→ **Work task 1**
According to the text on the Sussex Railroad, what track gauge was used for the line from Newton to Waterloo?
→ **Work task 2**
List every date in the text on the Sussex Railroad that gives a month, day and year, in order of appearance.

→ **Extracted text**

[Start of Attachment]

The initial 11 mi (18 km) of the Sussex Mine Railroad from the mine in Andover, which was named after the mine, was started in May 1849 and completed in August 1851. During construction of the railroad, the legislature approved a supplement to the charter on March 18, 1851, that allowed the railroad to extend the line to the Morris & Essex Railroad (M&E), which was extending its line to Hackettstown. The Sussex Mine Railroad struck a deal with the M&E that would work in their favor if they were to have the connection ready for operation by the time the M&E's extension reached Waterloo. In preparation for this extension and what eventually became a rebuilding of the entire existing line, the New Jersey Legislature approved another supplement to the charter on January 26, 1853, that allowed the company to change its name to the Sussex Railroad, reflecting its new purpose beyond just serving the mines and authorized the company to extend the track to any point in Sussex County on the Delaware River.
The renamed Sussex Railroad Company gained support by issuing stock and bonds, which raised the necessary funds to lay the new track. Ground was broken on the 4 ft 10 in (1,473 mm) track gauge line from Newton to Waterloo on May 5, 1853. The company wanted to proceed quickly to meet the deadline for the agreement that, if met, would mean a substantial source of revenue. Because of this fast pace, steeper grades and tighter curves were adopted than might have been preferred otherwise. Work progressed quickly, even though the M&E was trying to slow down progress any way they could, including compensating employees of the Sussex Railroad to delay the necessary cuts south of Newton. To speed work along, the Sussex Railroad Company used employees of the Andover Mine temporarily on the railroad right-of-way. All of this effort paid off as they were successful in meeting the deadline. The new railroad was completed and the first train entered Newton on November 27, 1854, with traffic between Newton and Waterloo being opened on December 11, 1854. The M&E connected to the Sussex Railroad in January 1855, thus the financial agreement made earlier was upheld.

[End of Attachment]

→ **Record set**
[Start of Attachment]

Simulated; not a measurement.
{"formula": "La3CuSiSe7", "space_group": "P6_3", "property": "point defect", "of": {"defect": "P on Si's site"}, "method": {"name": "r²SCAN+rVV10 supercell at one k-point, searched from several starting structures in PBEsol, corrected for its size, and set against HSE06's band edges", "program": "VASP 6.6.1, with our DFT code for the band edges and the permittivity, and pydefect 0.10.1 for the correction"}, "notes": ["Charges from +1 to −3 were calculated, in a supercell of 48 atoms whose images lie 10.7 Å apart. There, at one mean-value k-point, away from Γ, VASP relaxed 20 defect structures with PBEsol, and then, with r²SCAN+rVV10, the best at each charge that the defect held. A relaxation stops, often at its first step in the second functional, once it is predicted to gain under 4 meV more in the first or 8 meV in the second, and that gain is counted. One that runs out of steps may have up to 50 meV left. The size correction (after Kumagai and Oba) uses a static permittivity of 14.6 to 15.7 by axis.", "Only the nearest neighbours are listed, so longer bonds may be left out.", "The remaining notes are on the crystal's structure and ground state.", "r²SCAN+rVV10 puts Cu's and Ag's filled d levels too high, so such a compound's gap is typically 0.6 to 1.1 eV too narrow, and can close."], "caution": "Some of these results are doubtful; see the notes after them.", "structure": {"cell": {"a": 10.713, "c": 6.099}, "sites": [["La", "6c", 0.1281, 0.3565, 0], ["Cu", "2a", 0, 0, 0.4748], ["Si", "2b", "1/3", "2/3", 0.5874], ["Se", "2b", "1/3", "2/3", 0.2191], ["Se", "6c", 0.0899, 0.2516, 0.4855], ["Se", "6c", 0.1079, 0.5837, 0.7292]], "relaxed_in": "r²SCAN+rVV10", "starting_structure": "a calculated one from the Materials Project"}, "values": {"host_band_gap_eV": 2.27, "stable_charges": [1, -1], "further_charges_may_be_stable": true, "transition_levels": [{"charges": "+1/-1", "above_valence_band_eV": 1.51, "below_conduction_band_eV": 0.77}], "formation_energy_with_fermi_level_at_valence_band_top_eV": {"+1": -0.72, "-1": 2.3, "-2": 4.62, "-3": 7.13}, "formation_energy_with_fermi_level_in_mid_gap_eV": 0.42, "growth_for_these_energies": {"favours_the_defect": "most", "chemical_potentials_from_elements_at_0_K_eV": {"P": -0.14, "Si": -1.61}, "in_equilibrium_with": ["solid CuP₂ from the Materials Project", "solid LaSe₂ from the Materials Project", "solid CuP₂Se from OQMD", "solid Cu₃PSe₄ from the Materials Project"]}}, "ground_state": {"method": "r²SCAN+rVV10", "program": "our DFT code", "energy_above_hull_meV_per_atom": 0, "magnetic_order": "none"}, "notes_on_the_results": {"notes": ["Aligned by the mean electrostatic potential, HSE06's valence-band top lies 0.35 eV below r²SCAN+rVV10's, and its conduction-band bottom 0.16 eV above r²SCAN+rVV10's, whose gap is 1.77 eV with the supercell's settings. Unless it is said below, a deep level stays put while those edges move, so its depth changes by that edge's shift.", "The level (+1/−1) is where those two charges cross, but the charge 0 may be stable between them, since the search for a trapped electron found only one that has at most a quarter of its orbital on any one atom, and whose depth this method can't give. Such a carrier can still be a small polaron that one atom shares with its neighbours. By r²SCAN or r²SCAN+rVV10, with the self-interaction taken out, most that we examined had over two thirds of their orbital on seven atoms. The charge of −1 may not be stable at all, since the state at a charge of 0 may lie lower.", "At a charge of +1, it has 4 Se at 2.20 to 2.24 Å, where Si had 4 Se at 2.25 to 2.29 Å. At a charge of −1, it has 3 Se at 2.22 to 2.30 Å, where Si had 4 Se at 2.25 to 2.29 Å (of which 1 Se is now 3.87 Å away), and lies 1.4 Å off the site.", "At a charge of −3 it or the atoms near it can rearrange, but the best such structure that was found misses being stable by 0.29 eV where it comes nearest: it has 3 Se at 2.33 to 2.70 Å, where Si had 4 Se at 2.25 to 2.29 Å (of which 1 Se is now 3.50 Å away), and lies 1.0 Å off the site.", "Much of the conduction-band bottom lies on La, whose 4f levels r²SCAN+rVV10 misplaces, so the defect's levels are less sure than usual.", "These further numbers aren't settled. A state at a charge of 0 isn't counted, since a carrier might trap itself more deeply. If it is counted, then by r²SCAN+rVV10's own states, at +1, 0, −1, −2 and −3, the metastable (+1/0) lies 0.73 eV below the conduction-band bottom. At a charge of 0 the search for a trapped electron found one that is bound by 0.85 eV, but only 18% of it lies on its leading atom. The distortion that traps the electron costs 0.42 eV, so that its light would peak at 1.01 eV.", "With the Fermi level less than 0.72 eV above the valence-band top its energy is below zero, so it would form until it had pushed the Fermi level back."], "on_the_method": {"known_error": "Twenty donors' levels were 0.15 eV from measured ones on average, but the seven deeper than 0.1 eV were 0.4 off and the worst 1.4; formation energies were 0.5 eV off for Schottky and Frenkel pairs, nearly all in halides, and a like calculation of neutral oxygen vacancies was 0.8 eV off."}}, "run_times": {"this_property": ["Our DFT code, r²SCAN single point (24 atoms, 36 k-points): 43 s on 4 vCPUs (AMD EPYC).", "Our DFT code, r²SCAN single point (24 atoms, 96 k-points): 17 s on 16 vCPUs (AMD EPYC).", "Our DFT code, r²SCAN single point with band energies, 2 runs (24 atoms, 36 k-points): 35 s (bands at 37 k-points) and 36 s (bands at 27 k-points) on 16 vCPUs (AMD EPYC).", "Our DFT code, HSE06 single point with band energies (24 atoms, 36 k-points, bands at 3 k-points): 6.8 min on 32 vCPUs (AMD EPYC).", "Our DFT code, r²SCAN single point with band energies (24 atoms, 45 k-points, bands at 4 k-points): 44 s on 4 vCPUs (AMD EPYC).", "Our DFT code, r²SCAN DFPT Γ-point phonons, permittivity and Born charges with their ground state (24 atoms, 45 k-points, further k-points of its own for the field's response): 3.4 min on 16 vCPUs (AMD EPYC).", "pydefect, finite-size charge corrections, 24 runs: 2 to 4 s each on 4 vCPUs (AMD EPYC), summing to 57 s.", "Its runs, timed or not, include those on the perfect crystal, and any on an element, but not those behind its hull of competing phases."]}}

[End of Attachment]
[Start of Attachment]

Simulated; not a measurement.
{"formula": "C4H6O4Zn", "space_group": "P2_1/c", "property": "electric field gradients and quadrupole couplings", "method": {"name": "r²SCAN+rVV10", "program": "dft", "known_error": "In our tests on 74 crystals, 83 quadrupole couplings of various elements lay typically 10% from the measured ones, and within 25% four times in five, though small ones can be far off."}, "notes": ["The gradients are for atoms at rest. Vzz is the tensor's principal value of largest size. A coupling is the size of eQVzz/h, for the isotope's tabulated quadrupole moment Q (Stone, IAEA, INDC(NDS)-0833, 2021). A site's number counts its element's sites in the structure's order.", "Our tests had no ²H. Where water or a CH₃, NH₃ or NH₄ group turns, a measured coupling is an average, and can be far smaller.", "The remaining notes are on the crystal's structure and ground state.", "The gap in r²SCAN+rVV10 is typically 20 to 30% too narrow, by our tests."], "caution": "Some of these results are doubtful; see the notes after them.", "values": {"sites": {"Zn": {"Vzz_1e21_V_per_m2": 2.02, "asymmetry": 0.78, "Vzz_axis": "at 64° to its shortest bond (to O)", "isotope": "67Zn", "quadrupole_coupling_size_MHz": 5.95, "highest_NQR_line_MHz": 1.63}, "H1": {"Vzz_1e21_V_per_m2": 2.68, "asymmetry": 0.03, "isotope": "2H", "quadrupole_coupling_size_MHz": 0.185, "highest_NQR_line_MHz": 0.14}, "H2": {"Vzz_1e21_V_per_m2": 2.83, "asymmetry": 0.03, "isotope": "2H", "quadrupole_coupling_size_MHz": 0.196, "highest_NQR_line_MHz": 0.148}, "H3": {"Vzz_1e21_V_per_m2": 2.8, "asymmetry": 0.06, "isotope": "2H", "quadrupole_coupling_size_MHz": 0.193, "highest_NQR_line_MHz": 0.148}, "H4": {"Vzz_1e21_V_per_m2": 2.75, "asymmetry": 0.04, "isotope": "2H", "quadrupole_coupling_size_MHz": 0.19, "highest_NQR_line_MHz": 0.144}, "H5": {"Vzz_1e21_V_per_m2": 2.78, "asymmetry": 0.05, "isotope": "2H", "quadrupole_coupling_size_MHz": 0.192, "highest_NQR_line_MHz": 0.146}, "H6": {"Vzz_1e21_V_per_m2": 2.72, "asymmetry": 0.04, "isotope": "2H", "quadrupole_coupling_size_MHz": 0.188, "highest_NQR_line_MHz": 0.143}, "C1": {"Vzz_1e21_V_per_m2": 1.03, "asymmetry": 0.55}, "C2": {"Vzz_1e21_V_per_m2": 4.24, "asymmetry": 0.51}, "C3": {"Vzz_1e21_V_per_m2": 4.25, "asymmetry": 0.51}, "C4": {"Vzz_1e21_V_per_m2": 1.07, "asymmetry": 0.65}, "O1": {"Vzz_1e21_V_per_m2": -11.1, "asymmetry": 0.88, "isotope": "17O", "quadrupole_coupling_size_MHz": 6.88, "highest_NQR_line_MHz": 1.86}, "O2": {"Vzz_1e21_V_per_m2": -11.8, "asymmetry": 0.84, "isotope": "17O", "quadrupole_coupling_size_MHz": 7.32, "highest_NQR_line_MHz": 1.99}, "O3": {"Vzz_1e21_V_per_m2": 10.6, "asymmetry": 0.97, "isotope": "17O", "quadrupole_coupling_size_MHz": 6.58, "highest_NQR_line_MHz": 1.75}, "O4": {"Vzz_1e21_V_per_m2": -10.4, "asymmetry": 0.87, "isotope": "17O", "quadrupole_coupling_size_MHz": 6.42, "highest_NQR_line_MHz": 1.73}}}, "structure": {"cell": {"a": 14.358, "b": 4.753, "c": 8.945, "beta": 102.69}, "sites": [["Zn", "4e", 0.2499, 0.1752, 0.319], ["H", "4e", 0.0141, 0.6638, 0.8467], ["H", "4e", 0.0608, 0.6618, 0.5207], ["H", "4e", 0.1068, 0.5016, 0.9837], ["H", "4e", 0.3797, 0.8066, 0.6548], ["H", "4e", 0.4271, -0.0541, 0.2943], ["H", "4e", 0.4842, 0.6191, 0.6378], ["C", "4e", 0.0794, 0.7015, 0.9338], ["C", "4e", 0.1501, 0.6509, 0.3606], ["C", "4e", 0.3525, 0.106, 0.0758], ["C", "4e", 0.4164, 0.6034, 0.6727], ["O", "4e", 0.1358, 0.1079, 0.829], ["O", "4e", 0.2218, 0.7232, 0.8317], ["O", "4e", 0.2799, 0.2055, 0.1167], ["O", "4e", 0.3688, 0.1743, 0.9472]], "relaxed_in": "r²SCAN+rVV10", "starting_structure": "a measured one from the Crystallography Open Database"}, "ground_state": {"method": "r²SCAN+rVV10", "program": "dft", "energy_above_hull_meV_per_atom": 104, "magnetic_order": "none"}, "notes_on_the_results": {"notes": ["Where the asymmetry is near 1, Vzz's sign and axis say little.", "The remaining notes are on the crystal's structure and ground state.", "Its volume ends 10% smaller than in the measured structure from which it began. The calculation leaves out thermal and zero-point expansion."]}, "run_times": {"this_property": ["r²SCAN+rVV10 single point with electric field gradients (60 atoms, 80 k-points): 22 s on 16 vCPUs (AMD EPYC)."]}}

[End of Attachment]
[Start of Attachment]

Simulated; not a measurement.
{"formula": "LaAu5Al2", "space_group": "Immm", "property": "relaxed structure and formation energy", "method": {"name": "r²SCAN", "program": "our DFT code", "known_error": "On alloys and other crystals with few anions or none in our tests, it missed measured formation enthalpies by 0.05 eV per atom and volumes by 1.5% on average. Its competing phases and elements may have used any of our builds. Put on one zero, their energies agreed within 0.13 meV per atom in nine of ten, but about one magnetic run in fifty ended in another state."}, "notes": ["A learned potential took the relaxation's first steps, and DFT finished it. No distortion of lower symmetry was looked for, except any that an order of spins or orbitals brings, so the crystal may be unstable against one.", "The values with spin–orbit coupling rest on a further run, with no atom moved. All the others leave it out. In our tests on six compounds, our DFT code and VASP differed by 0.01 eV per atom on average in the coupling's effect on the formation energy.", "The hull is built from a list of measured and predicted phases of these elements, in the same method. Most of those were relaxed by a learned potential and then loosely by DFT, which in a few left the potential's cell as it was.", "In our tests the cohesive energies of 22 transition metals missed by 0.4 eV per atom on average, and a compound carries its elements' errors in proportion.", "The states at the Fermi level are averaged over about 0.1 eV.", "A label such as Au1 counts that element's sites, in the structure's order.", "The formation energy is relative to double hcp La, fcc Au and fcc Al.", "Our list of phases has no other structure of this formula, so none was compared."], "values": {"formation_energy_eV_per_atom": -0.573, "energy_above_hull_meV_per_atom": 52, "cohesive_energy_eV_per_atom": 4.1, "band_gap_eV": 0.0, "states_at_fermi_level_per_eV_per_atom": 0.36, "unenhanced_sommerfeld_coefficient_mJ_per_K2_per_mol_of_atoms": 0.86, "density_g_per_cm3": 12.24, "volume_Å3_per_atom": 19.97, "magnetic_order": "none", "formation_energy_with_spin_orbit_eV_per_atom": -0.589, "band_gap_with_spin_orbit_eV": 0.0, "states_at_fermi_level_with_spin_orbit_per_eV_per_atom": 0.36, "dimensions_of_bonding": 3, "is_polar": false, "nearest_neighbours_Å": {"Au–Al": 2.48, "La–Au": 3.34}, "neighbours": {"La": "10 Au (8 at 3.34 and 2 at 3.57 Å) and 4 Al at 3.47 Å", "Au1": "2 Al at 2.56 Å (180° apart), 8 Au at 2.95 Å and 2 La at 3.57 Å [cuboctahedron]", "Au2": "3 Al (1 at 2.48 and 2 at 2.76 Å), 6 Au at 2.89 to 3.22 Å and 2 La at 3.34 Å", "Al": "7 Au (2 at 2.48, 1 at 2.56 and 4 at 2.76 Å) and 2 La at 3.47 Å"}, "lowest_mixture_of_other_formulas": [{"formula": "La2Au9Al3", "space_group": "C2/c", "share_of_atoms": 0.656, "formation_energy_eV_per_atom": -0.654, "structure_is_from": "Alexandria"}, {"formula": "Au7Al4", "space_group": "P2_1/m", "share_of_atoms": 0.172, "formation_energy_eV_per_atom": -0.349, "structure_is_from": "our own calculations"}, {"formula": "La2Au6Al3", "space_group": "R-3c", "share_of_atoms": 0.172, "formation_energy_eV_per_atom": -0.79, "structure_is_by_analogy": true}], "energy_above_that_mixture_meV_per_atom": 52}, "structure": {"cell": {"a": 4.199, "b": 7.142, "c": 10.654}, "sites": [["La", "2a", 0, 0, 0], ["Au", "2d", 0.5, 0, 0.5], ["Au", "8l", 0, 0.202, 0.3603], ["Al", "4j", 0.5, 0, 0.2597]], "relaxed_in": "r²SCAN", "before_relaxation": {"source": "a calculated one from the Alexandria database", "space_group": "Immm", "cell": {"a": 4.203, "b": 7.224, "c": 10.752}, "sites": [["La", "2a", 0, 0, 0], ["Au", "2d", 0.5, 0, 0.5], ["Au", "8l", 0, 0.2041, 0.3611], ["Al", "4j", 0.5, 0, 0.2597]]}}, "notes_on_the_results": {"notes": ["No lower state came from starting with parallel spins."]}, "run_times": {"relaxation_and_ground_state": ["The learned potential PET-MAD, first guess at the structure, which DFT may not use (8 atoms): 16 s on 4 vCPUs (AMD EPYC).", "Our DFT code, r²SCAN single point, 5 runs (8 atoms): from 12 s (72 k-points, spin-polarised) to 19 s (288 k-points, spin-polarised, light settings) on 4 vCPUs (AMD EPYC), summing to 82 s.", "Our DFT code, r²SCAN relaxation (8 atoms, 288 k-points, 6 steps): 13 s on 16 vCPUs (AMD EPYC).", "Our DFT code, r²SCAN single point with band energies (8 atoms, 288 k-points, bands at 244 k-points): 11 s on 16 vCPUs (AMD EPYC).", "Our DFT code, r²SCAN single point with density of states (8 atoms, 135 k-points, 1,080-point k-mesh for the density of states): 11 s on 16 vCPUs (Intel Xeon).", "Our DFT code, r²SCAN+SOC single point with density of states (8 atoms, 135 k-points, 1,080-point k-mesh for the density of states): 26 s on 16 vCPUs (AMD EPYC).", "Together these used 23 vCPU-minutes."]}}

[End of Attachment]

→ **Your response 1**
4 ft 10 in (1,473 mm)

→ **Your response 2**
March 18, 1851; January 26, 1853; May 5, 1853; November 27, 1854; December 11, 1854